Lake Louise was unbelievably stunning, as was Bow Lake. They're both fed by glaciers and the processes that take place during the movement of the glacier have lasting effects on the water giving them their crystal clear, blue colour. Peyto Lake we viewed from a farther vantage point but was again incomprehensibly blue and magnificent. Last was the glacier experience, which was again hard to believe. I'll admit I was a little underwhelmed by the view of the glacier from the Discovery Centre but when you consider how much its retreated due to climate change and you think about how far down the valley it used to stretch, you take back that thought. Stepping onto the glacier however, was exhilarating; the wind speeds that day were up to 100kmph which made it much colder than we were assured it usually was!

 Lake Louise.

 Bow Lake.

 Peyto Lake.

The Athabasca glacier and Skywalk.

Waterfoul Lake.

Since returning home I've been in a perpetual state of holiday blues, so much so that its turning into a case of holiday mean reds (brownie points for those of you who understood the Breakfast At Tiffany's reference there)! I don't think I'll ever be able to get over the abundance of such pristine scenery; the staggering magnitude of the mountains that surrounded Banff were homely rather than imposing and the gentle flow of the river inspired adventure. I couldn't bear to leave at the time as back home I had no job to go back to, no house of my own and many of my friends were either back at university or settling into new jobs far from me. Two weeks was no where near enough.

Views from the summit of Tunnel Mountain.

Our last night in Banff was one of my favourite from the holiday; as it was the last night in Banff for a few of us that had met that week so we decided to get our little squad together for a takeaway, film and trip to the pub. It was the perfect evening to round off our time together and it was so lovely to think of how much fun we'd all had hanging out that week when we'd only met seven days prior. Charli, Emile, Alex, Kurt, Jacob and Marc I am so grateful to you all for your company that week, it truly made the trip.

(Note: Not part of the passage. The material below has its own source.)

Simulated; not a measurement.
{"film": "amorphous InGaZnO₄", "defect": "one added H", "method": "Plane-wave PAW DFT in VASP 6.6.1, with the potentials In_d, Ga_d_GW, Zn, O and H, at 450 eV, in a periodic amorphous cell of about 72 metal atoms, made self-consistent at the one k-point (¼, ¼, ¼). Each run begins with a rough one in PBEsol, which in a charged cell gives a BRMIX warning, as it starts from neutral atoms. Every run is a single point at a structure that r²SCAN relaxed in our DFT code, in a cell that a learned potential had quenched. A defect's structure is a minimum from a search about one site. It needn't be the lowest there, nor its charge the stable one. The cell has one defect for about 100 O, and a uniform background cancels any charge. Its O are matched to the perfect film's by the least movement, which also names any vacant site, and a distance from the defect is from the nearest of that site and its H. r²SCAN and LAK are meta-GGAs, and HSE06 is a screened hybrid. A shift is a core electron's binding energy, as XPS sees it, less its element's mean in the perfect cell. An initial-state shift has no hole, and is that of the depth of r²SCAN's 1s level, for the metals too. A shift with the hole comes from the cost in total energy of taking an electron from one atom's O 1s, In 3d, Ga 2p or Zn 2p shell and out of the cell, while the valence electrons relax, without spin, and the atoms and the other core electrons are held. That cost less the 1s level's depth is set against its mean over eight O, or two atoms of that metal, drawn at random from the perfect cell, and the difference is added to the initial-state shift. A defect's cell is aligned with the perfect one on the levels of the half of the atoms that lie furthest from the defect. The atoms described are any hydroxyl's O, the nearest metal to any H on metal and, where electrons are trapped, the nearby metal or pair of metals whose spheres gain most s electrons in r²SCAN. Beside an H, those must also match the metals that hold the electrons in our DFT code. In a few per cent of traps, the second metal so chosen holds little of them. If that leaves no O or no metal, the most changed one is added, which is that within 4 Å whose 1s level the defect moves most, up or down. In, Ga and Zn count as bonded to O within 2.65, 2.35 and 2.5 Å, and to H within 2.45, 2.2 and 2.25, and H to O within 1.3.", "film's_making": "The film is modelled by 8 cubic, periodic and stoichiometric cells of 168 atoms, with no surface and no hydrogen of their own. A learned potential cooled each from a melt, at 10 K/ps from 1,900 to 700 K, at no pressure. r²SCAN relaxed the cells to zero pressure, though a cube keeps a shear stress of about 1 GPa, and aged them: it put a vacancy (neutral, and +2) or a proton at each O, or a hydride beside each metal atom, relaxed, undid that and relaxed again, and kept any form that was over 0.04 eV lower with no O–O or metal–metal bond. A wider search can still find lower ones. A sputtered or ALD film isn't made so, and its structure may differ.", "known_errors": "An initial-state shift can have the wrong sign beside a defect: in our first 450 or so defects, r²SCAN's hole added 0.4 to 1.0 eV at a hydroxyl, and took 0.3 to 1.0 eV from a metal with trapped electrons, 0.2 ± 0.1 from a hydride's metal and 0.1 ± 0.2 from an O beside a vacancy. Beside a charged defect that was alone, with no free carriers, the shifts would be roughly 0.2 eV higher for each positive charge and lower for each negative one, which can be 100% of them, and that isn't added. The few drawn atoms leave the zero of the shifts with a hole unsure by about 0.04 eV, or 8% of a shift of 0.5 eV. In five defects' cells, a cutoff of 600 eV or four k-points moved r²SCAN's shifts by at most 0.01 eV, or 2% of their mean size. Between gases, such shifts were within about 5% of those of PySCF with all electrons, though each metal had only two or three gases. No larger cell was tried, and no second code has repeated a film.", "lab_check": "Against hydroxyls' measured O 1s shifts in eight crystalline hydroxides and oxyhydroxides, r²SCAN's were 13% (0.15 eV) off on average, mostly too small, which passes our bar of 25%. LAK's were 11% off, and HSE06's 12%. In amorphous InGaZnO₄, ZnGa₂O₄ and ZnAl₂O₄, seven separations of O 1s from a metal's line, less the same in that metal's own oxide, were 78% (0.19 eV) off in r²SCAN, which misses that bar, though the sources themselves scatter by about 0.3 eV. The shifts of metal–metal bonds in GaSe and InSe had the right sign and were 33% too small, but are too few for a test. No shift at a vacancy or a hydride was checked.", "series": "XPS shifts: added H atoms in amorphous InGaZnO₄", "cell": {"name": "cell 3, site 145", "atoms_with_no_defect": "In24 Ga24 Zn24 O96", "side_Å": 12.92, "film's_density_g/cm³": 5.84}, "charge": "+1", "hydrogen_is": "a hydroxyl", "atoms_within_4_Å_of_the_defect_or_described_below,_by_their_numbers_in_this_cell,_xyz_in_Å": "H 168: 0.00 0.00 0.00; O 145: -0.66 0.28 0.67; O 90: 1.81 0.62 -1.18; O 106: 1.11 -1.95 -0.60; Ga 32: 0.38 1.21 2.01; Ga 44: -1.80 -1.20 1.22; Zn 64: -0.58 -2.06 -1.68; O 159: -0.23 -2.15 2.02; O 144: 2.18 1.13 1.72; Ga 45: 0.89 0.99 -2.71; Ga 34: 2.69 -1.11 -1.16; O 104: -1.77 -2.61 -0.04; O 142: 0.08 -0.65 -3.14; Ga 29: 1.15 -2.87 0.98; O 132: -2.52 -0.83 -1.99; O 122: -0.03 2.96 1.58; O 80: -0.06 2.52 -2.27; Zn 68: -1.93 2.78 0.63; O 83: -0.41 0.76 3.60; In 20: 3.25 1.86 -0.31; O 78: -3.68 -0.76 0.43; Zn 69: 3.38 -0.49 1.84; O 134: -2.67 1.89 2.16; O 164: -2.99 2.40 -0.99", "atoms": [{"line": "O 1s of atom 145", "is": "a hydroxyl's O", "neighbours_(and_how_many_O_each_metal_has)": "Ga at 1.93 Å (4 O), Ga at 1.95 Å (5 O); H at 0.978 Å", "from_the_defect_Å": 0.98, "in_the_perfect_film": "Ga at 1.85 Å (5 O), Ga at 1.86 Å (4 O), Zn at 2.11 Å (5 O)", "moved_from_there_Å": 0.29, "initial-state_shift_in_r²SCAN_eV": 1.47, "of_which_the_change_from_the_perfect_film_eV": 1.74, "shift_with_the_hole_eV": {"r²SCAN": 2.29, "LAK": 2.44, "HSE06": 2.34}}, {"line": "Ga 2p of atom 44", "is": "the most changed metal within 4 Å", "neighbours": "O at 1.88, 1.89, 1.95, 1.99 and 2.09 Å; nearest metal Zn at 3.08 Å", "from_the_defect_Å": 2.48, "in_the_perfect_film": "O at 1.85, 1.91, 1.91, 2.05 and 2.12 Å; nearest metal Ga at 3.12 Å", "moved_from_there_Å": 0.13, "initial-state_shift_in_r²SCAN_eV": 0.42, "of_which_the_change_from_the_perfect_film_eV": 0.46, "shift_with_the_hole_eV": {"r²SCAN": 0.42, "LAK": 0.47, "HSE06": 0.44}}], "other_atoms_within_4_Å": {"columns": "the atom (and its neighbours), its distance from the defect in Å, its initial-state shift in r²SCAN, and the change in that from the perfect film, in eV", "rows": ["O 90 (InGa2) 2.25 -0.20 -0.08", "O 106 (Ga2Zn) 2.32 0.08 -0.05", "Ga 32 (4 O) 2.38 0.35 0.45", "Zn 64 (5 O) 2.72 0.12 0.11", "O 159 (Ga3) 2.96 0.16 0.03", "O 144 (In2GaZn) 2.99 0.17 0.10", "Ga 45 (4 O) 3.02 -0.12 -0.06", "Ga 34 (5 O, was 4 O) 3.13 0.06 -0.08", "O 104 (InGaZn2) 3.16 0.06 0.10", "O 142 (InGaZn2) 3.21 -0.01 -0.05", "Ga 29 (4 O) 3.24 0.41 0.02", "O 132 (In2Zn2) 3.32 -0.54 -0.03", "O 122 (InGaZn2) 3.36 0.48 0.45", "O 80 (GaZn2) 3.39 0.38 0.01", "Zn 68 (4 O, was 5 O) 3.45 0.33 0.28", "O 83 (Ga2Zn) 3.70 0.30 0.23", "In 20 (6 O) 3.76 -0.04 -0.10", "O 78 (In3Ga) 3.78 0.06 0.14", "Zn 69 (4 O) 3.88 0.06 0.00", "O 134 (Ga2Zn, was InGa2Zn) 3.92 -0.27 -0.20", "O 164 (InGaZn2) 3.96 0.84 0.05"]}, "initial-state_shifts_in_r²SCAN_of_the_cell's_95_O_other_than_a_hydroxyl's": {"mean_change_from_the_perfect_film_of_the_13_within_4_Å_eV": 0.05, "greatest_eV": {"here": 1.1, "at_the_same_sites_in_the_perfect_film": 1.0}, "number_over_+0.8_eV": {"here": 4, "at_the_same_sites_in_the_perfect_film": 2}}, "rough_addition_to_the_shifts_beside_the_defect_if_it_were_alone,_with_no_background_or_free_carriers,_as_a_point_charge_in_the_film's_calculated_static_permittivity_eV": 0.2, "mean_seconds_for_one_hole_on_16_vCPUs,_with_the_last_two_starting_from_r²SCAN's_orbitals": {"the start in PBEsol": 271, "r²SCAN": 456, "LAK": 470, "HSE06": 2858}, "run_times": ["r²SCAN ground state, with core levels and field gradients, in VASP, 2 runs (168 to 169 atoms): 440 to 847 s each on 16 vCPUs (AMD EPYC, Intel Xeon).", "single points with a core hole in r²SCAN, then LAK, then HSE06, in VASP, 2 runs (169 atoms): 3,731 to 4,381 s each on 16 vCPUs (AMD EPYC).", "LAK ground state, with core levels and field gradients, in VASP (169 atoms): 783 s on 16 vCPUs (AMD EPYC).", "HSE06 ground state, with core levels and field gradients, in VASP (169 atoms): 4,596 s on 16 vCPUs (Intel Xeon)."]}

Upon arriving back in Calgary with Charli for our final two days in Canada we returned to some of favourite spots and discovered some new ones. On our last full day we went up Calgary Tower to marvel at how insanely flat Calgary really is and gaze longingly in the direction of the mountains and Banff. There was not a single cloud in the sky and we were blessed with gorgeous weather yet again for our final day. We also went to an ice hockey game that night to see the Calgary Flames play the Winnipeg Jets which was unbelievably good fun. I played hockey for years in school so I really enjoyed the match and was blown away by what a spectacle of a show the game was with flame throwers, half time shows and bizarre competitions literally every five minutes.

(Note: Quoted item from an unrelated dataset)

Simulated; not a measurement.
{"formula": "ScFeRh2", "space_group": "Fm-3m", "property": "relaxed structure and formation energy", "method": {"name": "r²SCAN", "program": "dft", "known_error": "On magnetic metals in our tests, it missed measured formation enthalpies by 0.08 eV per atom and volumes by 2% on average. Its competing phases and elements may have used any of our builds. Put on one zero, their energies agreed within 0.13 meV per atom in nine of ten, but about one magnetic run in fifty ended in another state."}, "notes": ["A learned potential took the relaxation's first steps, and DFT finished it. No distortion of lower symmetry was looked for, except any that an order of spins or orbitals brings, so the crystal may be unstable against one.", "The hull is built from a list of measured and predicted phases of these elements, in the same method. Most of those were relaxed by a learned potential and then loosely by DFT, which in a few left the potential's cell as it was.", "In our tests the cohesive energies of 22 transition metals missed by 0.4 eV per atom on average, and a compound carries its elements' errors in proportion.", "The states at the Fermi level are averaged over about 0.1 eV.", "The formation energy is relative to hcp Sc (ferromagnetic in r²SCAN, unlike the real metal; the moments lower that metal by about 40 meV per Sc atom), ferromagnetic bcc Fe and fcc Rh.", "Our list of phases has no other structure of this formula, so none was compared.", "r²SCAN puts the magnetic metals Cr, Fe and Co too low in energy beside many of their compounds, so one that has been made can seem unstable, most of all where that element is among its competing phases. In our tests, the formation energies of CoSb, Co₂P, Zr₂Co, HfCo₂, FeGe, FeSi and Cr₃Si lay about 0.1 to 0.2 eV per atom above measured ones, but those of Pt's alloys with Cr or Fe (CrPt₃, FePt, FePt₃ and Fe₃Pt) lay about as far below.", "r²SCAN can give a metal moments that are too large, or that the real one lacks, and can choose the wrong order."], "structure": {"cell": {"a": 6.194}, "sites": [["Sc", "4a", 0, 0, 0], ["Fe", "4b", 0.5, 0.5, 0.5], ["Rh", "8c", 0.25, 0.25, 0.25]], "relaxed_in": "r²SCAN", "before_relaxation": {"source": "a calculated one from the Alexandria database", "space_group": "Fm-3m", "cell": {"a": 6.23}, "sites": [["Sc", "4a", 0, 0, 0], ["Fe", "4b", 0.5, 0.5, 0.5], ["Rh", "8c", 0.25, 0.25, 0.25]]}}, "values": {"formation_energy_eV_per_atom": -0.614, "energy_above_hull_meV_per_atom": 41, "cohesive_energy_eV_per_atom": 5.51, "band_gap_eV": 0.0, "states_at_fermi_level_per_eV_per_atom": 0.45, "unenhanced_sommerfeld_coefficient_mJ_per_K2_per_mol_of_atoms": 1.05, "density_g_per_cm3": 8.57, "volume_Å3_per_atom": 14.85, "magnetic_order": "ferromagnetic", "kind_of_order_is_decided_in_this_method": true, "net_moment_μB_per_formula_unit": 4.58, "dimensions_of_bonding": 3, "is_polar": false, "nearest_neighbours_Å": {"Fe–Rh": 2.68, "Sc–Rh": 2.68}, "neighbours": {"Sc": "8 Rh at 2.68 Å and 6 Fe at 3.10 Å", "Fe": "8 Rh at 2.68 Å and 6 Sc at 3.10 Å", "Rh": "4 Sc at 2.68 Å, 4 Fe at 2.68 Å and 6 Rh at 3.10 Å"}, "lowest_mixture_of_other_formulas": [{"formula": "FeRh", "space_group": "Pm-3m", "share_of_atoms": 0.5, "formation_energy_eV_per_atom": -0.235, "structure_is_from": "the Materials Project"}, {"formula": "ScRh", "space_group": "Pm-3m", "share_of_atoms": 0.5, "formation_energy_eV_per_atom": -1.075, "structure_is_from": "the Materials Project"}], "energy_above_that_mixture_meV_per_atom": 41}, "notes_on_the_results": {"notes": ["The relaxed crystal is itself among the listed phases, one built by analogy with a form of ScMnRh₂."]}, "run_times": {"relaxation_and_ground_state": ["The learned potential PET-OMat, first guess at the structure, which DFT may not use (4 atoms): 7 s on 4 vCPUs (AMD EPYC).", "r²SCAN single point, 8 runs: from 5 s (4 atoms, 6×6×6 k-mesh, spin-polarised) to 21 s (8 atoms, 720 k-points, spin-polarised) on 4 vCPUs (AMD EPYC), summing to 83 s.", "r²SCAN single point, 3 runs (16 atoms, spin-polarised): from 9 s (256 k-points, light settings) to 22 s (432 k-points) on 16 vCPUs (AMD EPYC), summing to 41 s.", "r²SCAN relaxation (4 atoms, 9×9×9 k-mesh, spin-polarised, 4 steps): 11 s on 4 vCPUs (AMD EPYC).", "r²SCAN relaxation, 3 runs (spin-polarised): from 11 s (4 atoms, 15×15×15 k-mesh, 4 steps) to 17 s (8 atoms, 720 k-points, 5 steps) on 16 vCPUs (AMD EPYC), summing to 44 s.", "r²SCAN single point with band energies (4 atoms, 15×15×15 k-mesh, bands at 132 k-points, spin-polarised): 19 s on 4 vCPUs (AMD EPYC).", "Together these used 31 vCPU-minutes."]}}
["Ba", 0.5131, 0.6094, 0.6307], ["Ba", 0.2447, 0.8161, 0.6836], ["O", 0.4937, 0.7829, 0.839], ["O", 0.2559, 0.8872, 0.6218], ["Ba", 0.7008, 0.747, 0.8322], ["O", 0.5532, 0.7201, 0.954], ["Ba", 0.541, 0.2768, 0.8875], ["Ba", 0.0529, 0.0684, 0.4791], ["O", 0.3719, 0.3822, 0.3896], ["O", 0.2494, 0.1863, 0.6038], ["Ba", 0.6021, 0.2286, 0.7641]]}, "definitions": "The barrier for holes is the channel's valence edge less the insulator's, and that for electrons is the insulator's conduction edge less the channel's. By our own rule, the glass's valence edge passes over one filled level for every 20 anions, which in oxides usually puts it 0.2 to 0.7 eV under the highest, and with nitrogen can put it further. Its conduction edge passes over up to as many empty levels that are spread over fewer than ten atoms.", "run_times": ["r²SCAN and HSE06 on the channel's crystal in our DFT code (8 atoms): 52 s on 16 vCPUs (AMD EPYC).", "melt, quench and vibrations of the glass with PET-MAD, 6 runs (88 atoms): 935 to 1,506 s each on 4 vCPUs (AMD EPYC).", "r²SCAN relaxation of the glass in our DFT code, 6 runs (88 atoms): 201 to 2,735 s each on 16 vCPUs (AMD EPYC, Intel Xeon).", "levels of the glass in our DFT code, once with HSE06 and twice with dielectric-dependent PBE0, 6 runs (88 atoms): 299 to 526 s each on 16 vCPUs (AMD EPYC, Intel Xeon).", "melt and quench of the insulator on the channel with PET-MAD, 10 runs (232 atoms): 557 to 1,295 s each on 16 vCPUs (AMD EPYC, Intel Xeon).", "r²SCAN relaxation of the stack in our DFT code, 10 runs (232 atoms): 447 to 1,431 s each on 16 vCPUs (AMD EPYC, Intel Xeon)."]}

This post actually falls inline with the most wonderful news, I found out today that my application to go back to Canada on a working holiday visa has progressed to the next stage and so this time next year I might be writing to you from Canada! I am desperate to get back, I just did not get enough. And while I am very happy with my pictures, they feel like holiday snaps to me rather than considered photographs which I would publish as obviously I didn't have time to sit around each day waiting for the perfect shot. If I go back next year I'll have more than enough time to get my arse in gear and chase the best photographs, I want to capture the scenery at it's very finest.

So there you go that was our trip! I have of course shortened it considerably as so many wonderful things happened and so many photographs were taken I couldn't possibly put them all in one post but you get a good flavour. It truly was the trip of a lifetime and I feel so blessed to have been able to see the things I did. I should also say a huge thank you to Sophie for not getting sick of me while we were there and for making the trip the two best weeks of my life, I owe you big time darling.

This may be my last post for 2016 so if I don't speak to you before hand, I wish you all the most delightfully festive of Christmas' and a happy and peaceful New Year.